Ted Cruz packs hotel in Ames with supporters, guests

Republican presidential candidate Ted Cruz speaks at a campaign rally at the Gateway Hotel and Conference Center in Ames on Jan. 30.

Travis Charlson

Republican presidential candidate Ted Cruz packed a hotel in Ames on Saturday morning, filling a conference center with supporters and high-profile guests who have endorsed him.

Even after what some called a rough debate for Cruz, his campaign appears to be hitting its stride just in time for the caucuses. Capacity crowds and celebrity endorsements along with Cruz’s high polling numbers have the Cruz campaign optimistic about its chances in Iowa on Monday night.

Students, members of the Ames community and media from around the country packed into to the Gateway Hotel and Conference Center, as Cruz and his supporters — including conservative radio host Glenn Beck — made one last push to rally support and urge voters to turn out on caucus night.

“Call your sister, your son, your next door neighbor, business partner or your college roommate,” Cruz said. “Tell them this election matters.”

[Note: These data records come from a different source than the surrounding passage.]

Relaxed structures from a DFT study of As on Se's site in free-standing monolayer 1T-PtSe2

They can include metastable forms and reference structures, such as a clean host or a free molecule. Learned potentials proposed many of the starting structures, and made any amorphous part.

A slab (AsPt25Se49, net moment 1 μB), relaxed in HSE06:
75
Lattice="18.4601 0 0 -9.23 15.9869 0 0 0 19" pbc="T T F"
Se 1.845 1.066 8.243
Se 5.54 1.063 8.222
Se 9.23 1.064 8.222
Se 12.92 1.064 8.222
Se 16.616 1.067 8.244
Se 0 4.261 8.244
Se 3.761 4.303 8.171
Se 7.395 4.263 8.209
Se 11.066 4.263 8.209
Se 14.699 4.303 8.172
Se -1.845 7.463 8.222
Se 1.845 7.463 8.222
Se 5.543 7.47 8.209
Se 9.23 7.461 8.202
Se 12.917 7.47 8.209
Se 7.379 10.649 8.209
Se 11.081 10.649 8.209
Se -3.69 10.659 8.222
Se 0 10.66 8.22
Se 3.69 10.659 8.222
Se 9.23 13.776 8.171
Se -5.535 13.855 8.222
Se -1.844 13.855 8.221
Se 1.845 13.855 8.221
Se 5.535 13.855 8.222
Pt 7.386 -0.001 9.525
Pt 11.075 -0.001 9.525
Pt 1.878 3.216 9.522
Pt 5.554 3.202 9.514
Pt 9.23 3.197 9.519
Pt 12.906 3.202 9.514
Pt 16.582 3.216 9.523
Pt 0 6.401 9.531
Pt 3.704 6.406 9.514
Pt 7.388 6.397 9.508
Pt 11.072 6.397 9.508
Pt 14.756 6.407 9.514
Pt -5.538 9.592 9.52
Pt -1.846 9.594 9.525
Pt 1.846 9.594 9.525
Pt 5.538 9.592 9.52
Pt 9.23 9.588 9.508
Pt -3.69 12.789 9.525
Pt 0 12.79 9.525
Pt 3.69 12.789 9.525
Pt 7.38 12.774 9.514
Pt 11.08 12.774 9.514
Pt 9.23 15.95 9.523
Pt -5.533 15.984 9.531
Pt 5.533 15.984 9.531
As 0 2.131 10.622
Se 3.713 2.142 10.819
Se 7.387 2.129 10.829
Se 11.073 2.129 10.829
Se 14.746 2.142 10.82
Se -1.866 5.343 10.82
Se 1.866 5.342 10.82
Se 5.547 5.334 10.813
Se 9.23 5.332 10.814
Se 12.913 5.334 10.813
Se -3.692 8.531 10.829
Se 0 8.53 10.828
Se 3.691 8.53 10.829
Se 7.386 8.525 10.814
Se 11.074 8.525 10.814
Se -5.534 11.722 10.829
Se -1.845 11.724 10.828
Se 1.845 11.724 10.828
Se 5.534 11.722 10.829
Se 9.23 11.714 10.813
Se -7.382 14.897 10.82
Se -3.689 14.92 10.828
Se 0 14.92 10.828
Se 3.689 14.92 10.828
Se 7.382 14.898 10.82

A slab (AsPt25Se49, charge +1), relaxed in rev-vdW-DF2:
75
Lattice="18.5935 0 0 -9.2967 16.1024 0 0 0 19" pbc="T T F"
Se 3.774 4.326 8.147
Se 14.82 4.325 8.147
Se 9.297 7.515 8.135
Se 9.297 13.892 8.146
Se 1.871 1.068 8.242
Se 5.577 1.061 8.2
Se 9.297 1.059 8.192
Se 13.016 1.061 8.201
Se 16.722 1.067 8.242
Se 0.001 4.307 8.243
Se 7.442 4.287 8.156
Se 11.152 4.287 8.156
Se -1.848 7.519 8.201
Se 1.848 7.52 8.201
Se 5.574 7.522 8.156
Se 13.02 7.521 8.156
Se -3.706 10.742 8.192
Se 0 10.74 8.209
Se 3.706 10.742 8.192
Se 7.429 10.735 8.156
Se 11.164 10.735 8.156
Se -5.568 13.963 8.2
Se -1.855 13.953 8.208
Se 1.855 13.953 8.209
Se 5.568 13.962 8.201
Pt 5.598 3.226 9.501
Pt 9.297 3.219 9.494
Pt 12.996 3.226 9.501
Pt 7.442 6.443 9.469
Pt 11.152 6.443 9.469
Pt 3.733 6.455 9.501
Pt 14.861 6.455 9.501
Pt -5.577 9.662 9.494
Pt -1.86 9.665 9.529
Pt 1.86 9.665 9.53
Pt 5.577 9.662 9.494
Pt 9.297 9.657 9.469
Pt -3.716 12.88 9.529
Pt 0 12.882 9.539
Pt 3.716 12.88 9.53
Pt 7.432 12.863 9.501
Pt 11.161 12.863 9.501
Pt -1.856 16.101 9.529
Pt 1.856 16.101 9.53
Pt 1.909 3.249 9.564
Pt 16.685 3.248 9.563
Pt 0 6.457 9.551
Pt 9.296 16.046 9.563
Pt -5.564 16.094 9.55
Pt 5.564 16.094 9.551
As 0 2.147 10.534
Se 7.441 2.158 10.835
Se 11.152 2.158 10.835
Se 5.599 5.379 10.818
Se 9.297 5.377 10.801
Se 12.995 5.379 10.818
Se -3.731 8.586 10.835
Se 3.731 8.586 10.836
Se 7.445 8.583 10.801
Se 11.148 8.584 10.801
Se -5.586 11.799 10.835
Se 5.586 11.799 10.836
Se 9.297 11.785 10.818
Se 3.764 2.161 10.862
Se 14.83 2.161 10.861
Se -1.894 5.399 10.862
Se 1.894 5.4 10.862
Se 0 8.597 10.864
Se -1.864 11.806 10.861
Se 1.864 11.806 10.862
Se -7.427 14.983 10.861
Se -3.711 15.025 10.864
Se 0 15.034 10.861
Se 3.711 15.024 10.865
Se 7.427 14.983 10.861

A slab (AsPt25Se49, net moment 1 μB), relaxed in rev-vdW-DF2:
75
Lattice="18.5935 0 0 -9.2967 16.1024 0 0 0 19" pbc="T T F"
Se 3.788 4.334 8.146
Se 14.805 4.334 8.146
Se 9.297 13.875 8.147
Se 1.856 1.075 8.23
Se 5.579 1.071 8.2
Se 9.297 1.071 8.199
Se 13.015 1.071 8.201
Se 16.738 1.075 8.23
Se 0 4.29 8.229
Se 7.447 4.293 8.187
Se 11.147 4.293 8.187
Se -1.858 7.516 8.199
Se 1.858 7.516 8.199
Se 5.582 7.523 8.187
Se 9.297 7.515 8.18
Se 13.011 7.523 8.187
Se -3.717 10.736 8.198
Se 0 10.737 8.199
Se 3.717 10.736 8.199
Se 7.432 10.728 8.187
Se 11.161 10.728 8.187
Se -5.576 13.956 8.201
Se -1.858 13.955 8.199
Se 1.858 13.955 8.199
Se 5.576 13.956 8.201
Pt 7.439 -0.001 9.526
Pt 11.155 -0.001 9.526
Pt 1.883 3.234 9.539
Pt 5.591 3.224 9.515
Pt 9.297 3.22 9.52
Pt 13.002 3.224 9.516
Pt 16.71 3.234 9.539
Pt 0 6.447 9.534
Pt 7.44 6.443 9.508
Pt 11.153 6.443 9.508
Pt 3.728 6.45 9.515
Pt 14.865 6.45 9.515
Pt -5.578 9.662 9.519
Pt -1.859 9.663 9.525
Pt 1.859 9.663 9.525
Pt 5.578 9.662 9.52
Pt 9.297 9.658 9.508
Pt -3.717 12.881 9.526
Pt 0 12.882 9.527
Pt 3.717 12.881 9.526
Pt 7.434 12.869 9.516
Pt 11.159 12.869 9.516
Pt -5.573 16.099 9.535
Pt 5.573 16.099 9.535
Pt 9.297 16.076 9.539
As 0 2.147 10.682
Se 3.74 2.156 10.848
Se 14.854 2.156 10.848
Se -1.877 5.382 10.848
Se 1.878 5.382 10.848
Se 5.586 5.372 10.837
Se 9.297 5.37 10.838
Se 13.008 5.372 10.837
Se 7.44 8.587 10.838
Se 11.154 8.587 10.838
Se 9.297 11.799 10.838
Se -7.435 15.006 10.849
Se 7.435 15.006 10.849
Se 7.439 2.146 10.851
Se 11.155 2.146 10.851
Se -3.718 8.59 10.851
Se 0 8.593 10.853
Se 3.718 8.59 10.851
Se -5.576 11.808 10.851
Se -1.859 11.808 10.852
Se 1.859 11.808 10.852
Se 5.576 11.808 10.852
Se -3.714 15.026 10.854
Se 0 15.029 10.852
Se 3.714 15.026 10.854

A slab (AsPt25Se49, charge -1), relaxed in rev-vdW-DF2:
75
Lattice="18.5935 0 0 -9.2967 16.1024 0 0 0 19" pbc="T T F"
Se 3.813 4.348 8.13
Se 14.78 4.349 8.13
Se 9.297 13.847 8.13
Se 1.845 1.082 8.194
Se 5.582 1.081 8.192
Se 9.297 1.083 8.202
Se 13.012 1.081 8.192
Se 16.749 1.082 8.195
Se 0 4.277 8.194
Se 7.453 4.299 8.213
Se 11.141 4.299 8.213
Se -1.868 7.514 8.192
Se 1.868 7.514 8.192
Se 5.59 7.525 8.213
Se 9.297 7.515 8.22
Se 13.004 7.525 8.213
Se -3.727 10.73 8.202
Se 0 10.733 8.184
Se 3.727 10.73 8.202
Se 7.434 10.72 8.213
Se 11.16 10.72 8.213
Se -5.583 13.948 8.192
Se 5.583 13.948 8.192
Se -1.861 13.956 8.184
Se 1.861 13.956 8.184
Pt 0 0.004 9.496
Pt 3.715 0.002 9.506
Pt 7.436 0 9.517
Pt 11.157 0 9.517
Pt 14.879 0.002 9.507
Pt -1.856 3.219 9.495
Pt 1.856 3.219 9.495
Pt 5.584 3.222 9.523
Pt 9.297 3.22 9.542
Pt 13.009 3.222 9.523
Pt -3.723 6.445 9.523
Pt 0 6.436 9.507
Pt 3.723 6.445 9.523
Pt 7.439 6.442 9.541
Pt 11.155 6.442 9.541
Pt -5.578 9.662 9.542
Pt -1.858 9.66 9.517
Pt 1.858 9.66 9.517
Pt 5.578 9.662 9.542
Pt 9.297 9.66 9.541
Pt -7.436 12.876 9.523
Pt -3.719 12.883 9.516
Pt 0 12.882 9.509
Pt 3.719 12.883 9.517
Pt 7.436 12.876 9.523
As 0 2.147 10.796
Se 3.71 2.153 10.821
Se 14.884 2.153 10.821
Se -1.86 5.356 10.821
Se 1.86 5.356 10.821
Se 0 8.585 10.836
Se -1.855 11.811 10.838
Se 1.854 11.811 10.839
Se -7.447 15.034 10.821
Se -3.721 15.03 10.836
Se 0 15.023 10.839
Se 3.721 15.03 10.836
Se 7.447 15.034 10.821
Se 7.434 2.132 10.864
Se 11.159 2.132 10.864
Se 5.571 5.364 10.85
Se 9.297 5.364 10.87
Se 13.022 5.364 10.851
Se -3.704 8.593 10.864
Se 3.704 8.593 10.864
Se 7.434 8.59 10.87
Se 11.159 8.59 10.87
Se -5.566 11.819 10.864
Se 5.566 11.819 10.864
Se 9.297 11.816 10.851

Cruz is poised to do well in the Iowa caucus, having picked up endorsements from prevalent Iowans such as U.S. Rep. Steve King and Bob Vander Plaats, president of the social conservative group The Family Leader.

Beck, King and Vander Plaats all spoke at the rally, highlighting Cruz’s promise to do exactly what he says he is going to do if he gets elected president. 

“I’ve never endorsed anybody in my life,” Beck said. “I didn’t trust anybody … Ted has done everything that he said he would.”

Supporting a trustworthy candidate whose views completely align with his own, King said, is what he looks for when endorsing a presidential hopeful — and it’s something he doesn’t do lightly. 

“I haven’t made an endorsement for president in 8 years,” King said.

Cruz’s trustworthiness and religious faith have been themes in his campaign’s message, and a strong showing Monday night during the Republican caucus would reveal how effectively his message has stuck with conservative voters. 

While some have showed him ahead of Republican front-runner Donald Trump, most polls show him running second in Iowa.

The big question heading into the caucuses revolves around who is going to turn out, as there are plenty of caucusgoers who have yet to side with a candidate.  

“I’m still not completely sure,” said Steven Younkin, graduate student in civil engineering. “I liked what Cruz had to say, but I don’t agree with one candidate 100 percent.”

Foreign policy continues to be a relevant issue and has many voters concerned. Candidates’ experience and how they propose to deal with issues such as the Islamic State group will be key factors in who undecided voters line up with Monday night. 

“If you don’t understand who is your enemy, how are you going to defeat them?” said Kevin Cavallin, assistant scientist in biotechnology at Iowa State. “We want somebody who knows foreign policy.”

Along with Ames, Cruz had stops Saturday in Hubbard, Hamlin, Ida Grove and Sioux City. He will appear in Iowa City, Davenport and Des Moines on Sunday, and Jefferson and Marion on Monday before celebrating with supporters at the Ewell Center at the Iowa State Fairgrounds caucus night.